Your assignment >> Reproduce the listing exactly, keeping every word as it is.

Supplied material >>
'''

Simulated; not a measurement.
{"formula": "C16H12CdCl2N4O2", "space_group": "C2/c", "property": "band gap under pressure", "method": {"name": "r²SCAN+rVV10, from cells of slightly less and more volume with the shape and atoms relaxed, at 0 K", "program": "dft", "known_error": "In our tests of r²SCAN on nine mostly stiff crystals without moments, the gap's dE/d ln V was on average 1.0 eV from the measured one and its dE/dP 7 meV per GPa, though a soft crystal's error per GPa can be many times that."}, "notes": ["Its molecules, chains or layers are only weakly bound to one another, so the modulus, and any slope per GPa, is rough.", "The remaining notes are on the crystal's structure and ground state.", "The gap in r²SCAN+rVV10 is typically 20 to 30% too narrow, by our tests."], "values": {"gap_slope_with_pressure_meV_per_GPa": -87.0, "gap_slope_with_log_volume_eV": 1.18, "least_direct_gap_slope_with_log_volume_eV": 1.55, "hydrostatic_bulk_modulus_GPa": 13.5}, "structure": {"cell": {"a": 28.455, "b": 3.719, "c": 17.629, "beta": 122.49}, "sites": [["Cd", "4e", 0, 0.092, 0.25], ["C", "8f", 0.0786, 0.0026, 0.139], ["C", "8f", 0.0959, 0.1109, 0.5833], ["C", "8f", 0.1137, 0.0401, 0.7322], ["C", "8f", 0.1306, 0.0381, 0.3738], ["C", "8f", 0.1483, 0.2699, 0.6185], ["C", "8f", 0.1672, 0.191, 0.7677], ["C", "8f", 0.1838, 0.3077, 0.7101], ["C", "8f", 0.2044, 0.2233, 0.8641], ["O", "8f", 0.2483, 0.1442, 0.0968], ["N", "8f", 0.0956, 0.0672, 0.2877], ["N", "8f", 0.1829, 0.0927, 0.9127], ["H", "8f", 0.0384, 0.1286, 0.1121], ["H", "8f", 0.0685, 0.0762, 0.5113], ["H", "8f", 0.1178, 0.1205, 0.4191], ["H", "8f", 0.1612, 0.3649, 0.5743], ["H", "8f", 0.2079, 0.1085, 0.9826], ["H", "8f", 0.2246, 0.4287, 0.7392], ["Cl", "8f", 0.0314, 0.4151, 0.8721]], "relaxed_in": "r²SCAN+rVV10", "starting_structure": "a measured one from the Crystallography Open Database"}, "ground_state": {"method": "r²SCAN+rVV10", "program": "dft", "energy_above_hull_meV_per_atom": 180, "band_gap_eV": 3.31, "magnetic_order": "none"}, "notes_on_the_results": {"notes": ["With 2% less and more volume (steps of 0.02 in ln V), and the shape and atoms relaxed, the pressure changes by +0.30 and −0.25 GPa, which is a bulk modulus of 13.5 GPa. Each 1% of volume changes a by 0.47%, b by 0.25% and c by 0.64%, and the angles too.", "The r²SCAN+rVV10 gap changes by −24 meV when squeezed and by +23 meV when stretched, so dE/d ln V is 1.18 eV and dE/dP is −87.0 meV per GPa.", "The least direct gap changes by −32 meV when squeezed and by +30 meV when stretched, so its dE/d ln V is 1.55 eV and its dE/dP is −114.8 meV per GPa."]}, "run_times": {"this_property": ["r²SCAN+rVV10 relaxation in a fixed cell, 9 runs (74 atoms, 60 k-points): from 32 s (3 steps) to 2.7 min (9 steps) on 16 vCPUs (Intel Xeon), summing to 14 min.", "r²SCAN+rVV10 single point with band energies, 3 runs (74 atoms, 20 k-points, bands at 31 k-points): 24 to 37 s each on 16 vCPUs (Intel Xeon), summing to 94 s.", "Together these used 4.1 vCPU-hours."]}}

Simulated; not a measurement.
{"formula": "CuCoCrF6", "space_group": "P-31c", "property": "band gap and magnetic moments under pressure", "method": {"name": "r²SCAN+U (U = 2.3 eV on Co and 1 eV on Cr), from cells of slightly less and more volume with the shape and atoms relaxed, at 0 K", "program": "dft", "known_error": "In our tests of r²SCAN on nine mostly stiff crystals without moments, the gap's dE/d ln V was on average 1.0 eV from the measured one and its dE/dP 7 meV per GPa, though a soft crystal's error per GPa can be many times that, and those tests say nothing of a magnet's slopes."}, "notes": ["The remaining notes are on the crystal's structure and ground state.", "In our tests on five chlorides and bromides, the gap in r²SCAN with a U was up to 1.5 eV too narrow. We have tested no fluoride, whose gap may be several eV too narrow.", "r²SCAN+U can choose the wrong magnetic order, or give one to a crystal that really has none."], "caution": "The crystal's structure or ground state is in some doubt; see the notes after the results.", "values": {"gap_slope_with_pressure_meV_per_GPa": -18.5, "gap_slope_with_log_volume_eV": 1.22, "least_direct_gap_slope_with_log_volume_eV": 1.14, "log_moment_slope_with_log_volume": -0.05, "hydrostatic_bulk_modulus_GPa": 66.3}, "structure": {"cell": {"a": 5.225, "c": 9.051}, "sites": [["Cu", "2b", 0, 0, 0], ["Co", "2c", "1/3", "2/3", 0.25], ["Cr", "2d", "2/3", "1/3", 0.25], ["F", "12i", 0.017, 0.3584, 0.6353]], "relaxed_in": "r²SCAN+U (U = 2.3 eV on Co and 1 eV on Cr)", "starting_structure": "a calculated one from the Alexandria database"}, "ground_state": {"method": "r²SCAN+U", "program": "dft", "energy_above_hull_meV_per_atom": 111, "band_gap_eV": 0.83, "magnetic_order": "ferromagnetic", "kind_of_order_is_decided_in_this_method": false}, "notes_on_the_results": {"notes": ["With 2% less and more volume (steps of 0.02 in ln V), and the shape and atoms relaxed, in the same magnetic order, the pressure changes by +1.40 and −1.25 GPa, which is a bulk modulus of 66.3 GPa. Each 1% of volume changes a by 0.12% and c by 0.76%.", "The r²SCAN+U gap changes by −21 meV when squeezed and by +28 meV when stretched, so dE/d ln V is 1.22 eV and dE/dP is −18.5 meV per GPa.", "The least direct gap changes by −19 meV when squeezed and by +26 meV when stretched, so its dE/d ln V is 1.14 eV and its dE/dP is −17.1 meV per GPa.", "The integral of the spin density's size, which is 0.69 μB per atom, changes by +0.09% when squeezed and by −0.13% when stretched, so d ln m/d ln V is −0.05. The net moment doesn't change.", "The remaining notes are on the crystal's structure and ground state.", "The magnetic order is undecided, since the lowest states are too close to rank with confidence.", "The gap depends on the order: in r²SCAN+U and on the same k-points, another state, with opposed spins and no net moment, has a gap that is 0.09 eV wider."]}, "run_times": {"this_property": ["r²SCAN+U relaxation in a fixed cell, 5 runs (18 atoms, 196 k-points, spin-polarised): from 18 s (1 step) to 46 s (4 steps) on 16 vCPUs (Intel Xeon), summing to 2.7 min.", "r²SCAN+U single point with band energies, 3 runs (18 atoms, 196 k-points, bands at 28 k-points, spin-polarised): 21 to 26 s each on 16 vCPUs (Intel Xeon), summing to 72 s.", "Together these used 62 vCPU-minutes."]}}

'''

Exercise answer >>
Simulated; not a measurement.
{"formula": "C16H12CdCl2N4O2", "space_group": "C2/c", "property": "band gap under pressure", "method": {"name": "r²SCAN+rVV10, from cells of slightly less and more volume with the shape and atoms relaxed, at 0 K", "program": "dft", "known_error": "In our tests of r²SCAN on nine mostly stiff crystals without moments, the gap's dE/d ln V was on average 1.0 eV from the measured one and its dE/dP 7 meV per GPa, though a soft crystal's error per GPa can be many times that."}, "notes": ["Its molecules, chains or layers are only weakly bound to one another, so the modulus, and any slope per GPa, is rough.", "The remaining notes are on the crystal's structure and ground state.", "The gap in r²SCAN+rVV10 is typically 20 to 30% too narrow, by our tests."], "values": {"gap_slope_with_pressure_meV_per_GPa": -87.0, "gap_slope_with_log_volume_eV": 1.18, "least_direct_gap_slope_with_log_volume_eV": 1.55, "hydrostatic_bulk_modulus_GPa": 13.5}, "structure": {"cell": {"a": 28.455, "b": 3.719, "c": 17.629, "beta": 122.49}, "sites": [["Cd", "4e", 0, 0.092, 0.25], ["C", "8f", 0.0786, 0.0026, 0.139], ["C", "8f", 0.0959, 0.1109, 0.5833], ["C", "8f", 0.1137, 0.0401, 0.7322], ["C", "8f", 0.1306, 0.0381, 0.3738], ["C", "8f", 0.1483, 0.2699, 0.6185], ["C", "8f", 0.1672, 0.191, 0.7677], ["C", "8f", 0.1838, 0.3077, 0.7101], ["C", "8f", 0.2044, 0.2233, 0.8641], ["O", "8f", 0.2483, 0.1442, 0.0968], ["N", "8f", 0.0956, 0.0672, 0.2877], ["N", "8f", 0.1829, 0.0927, 0.9127], ["H", "8f", 0.0384, 0.1286, 0.1121], ["H", "8f", 0.0685, 0.0762, 0.5113], ["H", "8f", 0.1178, 0.1205, 0.4191], ["H", "8f", 0.1612, 0.3649, 0.5743], ["H", "8f", 0.2079, 0.1085, 0.9826], ["H", "8f", 0.2246, 0.4287, 0.7392], ["Cl", "8f", 0.0314, 0.4151, 0.8721]], "relaxed_in": "r²SCAN+rVV10", "starting_structure": "a measured one from the Crystallography Open Database"}, "ground_state": {"method": "r²SCAN+rVV10", "program": "dft", "energy_above_hull_meV_per_atom": 180, "band_gap_eV": 3.31, "magnetic_order": "none"}, "notes_on_the_results": {"notes": ["With 2% less and more volume (steps of 0.02 in ln V), and the shape and atoms relaxed, the pressure changes by +0.30 and −0.25 GPa, which is a bulk modulus of 13.5 GPa. Each 1% of volume changes a by 0.47%, b by 0.25% and c by 0.64%, and the angles too.", "The r²SCAN+rVV10 gap changes by −24 meV when squeezed and by +23 meV when stretched, so dE/d ln V is 1.18 eV and dE/dP is −87.0 meV per GPa.", "The least direct gap changes by −32 meV when squeezed and by +30 meV when stretched, so its dE/d ln V is 1.55 eV and its dE/dP is −114.8 meV per GPa."]}, "run_times": {"this_property": ["r²SCAN+rVV10 relaxation in a fixed cell, 9 runs (74 atoms, 60 k-points): from 32 s (3 steps) to 2.7 min (9 steps) on 16 vCPUs (Intel Xeon), summing to 14 min.", "r²SCAN+rVV10 single point with band energies, 3 runs (74 atoms, 20 k-points, bands at 31 k-points): 24 to 37 s each on 16 vCPUs (Intel Xeon), summing to 94 s.", "Together these used 4.1 vCPU-hours."]}}

Simulated; not a measurement.
{"formula": "CuCoCrF6", "space_group": "P-31c", "property": "band gap and magnetic moments under pressure", "method": {"name": "r²SCAN+U (U = 2.3 eV on Co and 1 eV on Cr), from cells of slightly less and more volume with the shape and atoms relaxed, at 0 K", "program": "dft", "known_error": "In our tests of r²SCAN on nine mostly stiff crystals without moments, the gap's dE/d ln V was on average 1.0 eV from the measured one and its dE/dP 7 meV per GPa, though a soft crystal's error per GPa can be many times that, and those tests say nothing of a magnet's slopes."}, "notes": ["The remaining notes are on the crystal's structure and ground state.", "In our tests on five chlorides and bromides, the gap in r²SCAN with a U was up to 1.5 eV too narrow. We have tested no fluoride, whose gap may be several eV too narrow.", "r²SCAN+U can choose the wrong magnetic order, or give one to a crystal that really has none."], "caution": "The crystal's structure or ground state is in some doubt; see the notes after the results.", "values": {"gap_slope_with_pressure_meV_per_GPa": -18.5, "gap_slope_with_log_volume_eV": 1.22, "least_direct_gap_slope_with_log_volume_eV": 1.14, "log_moment_slope_with_log_volume": -0.05, "hydrostatic_bulk_modulus_GPa": 66.3}, "structure": {"cell": {"a": 5.225, "c": 9.051}, "sites": [["Cu", "2b", 0, 0, 0], ["Co", "2c", "1/3", "2/3", 0.25], ["Cr", "2d", "2/3", "1/3", 0.25], ["F", "12i", 0.017, 0.3584, 0.6353]], "relaxed_in": "r²SCAN+U (U = 2.3 eV on Co and 1 eV on Cr)", "starting_structure": "a calculated one from the Alexandria database"}, "ground_state": {"method": "r²SCAN+U", "program": "dft", "energy_above_hull_meV_per_atom": 111, "band_gap_eV": 0.83, "magnetic_order": "ferromagnetic", "kind_of_order_is_decided_in_this_method": false}, "notes_on_the_results": {"notes": ["With 2% less and more volume (steps of 0.02 in ln V), and the shape and atoms relaxed, in the same magnetic order, the pressure changes by +1.40 and −1.25 GPa, which is a bulk modulus of 66.3 GPa. Each 1% of volume changes a by 0.12% and c by 0.76%.", "The r²SCAN+U gap changes by −21 meV when squeezed and by +28 meV when stretched, so dE/d ln V is 1.22 eV and dE/dP is −18.5 meV per GPa.", "The least direct gap changes by −19 meV when squeezed and by +26 meV when stretched, so its dE/d ln V is 1.14 eV and its dE/dP is −17.1 meV per GPa.", "The integral of the spin density's size, which is 0.69 μB per atom, changes by +0.09% when squeezed and by −0.13% when stretched, so d ln m/d ln V is −0.05. The net moment doesn't change.", "The remaining notes are on the crystal's structure and ground state.", "The magnetic order is undecided, since the lowest states are too close to rank with confidence.", "The gap depends on the order: in r²SCAN+U and on the same k-points, another state, with opposed spins and no net moment, has a gap that is 0.09 eV wider."]}, "run_times": {"this_property": ["r²SCAN+U relaxation in a fixed cell, 5 runs (18 atoms, 196 k-points, spin-polarised): from 18 s (1 step) to 46 s (4 steps) on 16 vCPUs (Intel Xeon), summing to 2.7 min.", "r²SCAN+U single point with band energies, 3 runs (18 atoms, 196 k-points, bands at 28 k-points, spin-polarised): 21 to 26 s each on 16 vCPUs (Intel Xeon), summing to 72 s.", "Together these used 62 vCPU-minutes."]}}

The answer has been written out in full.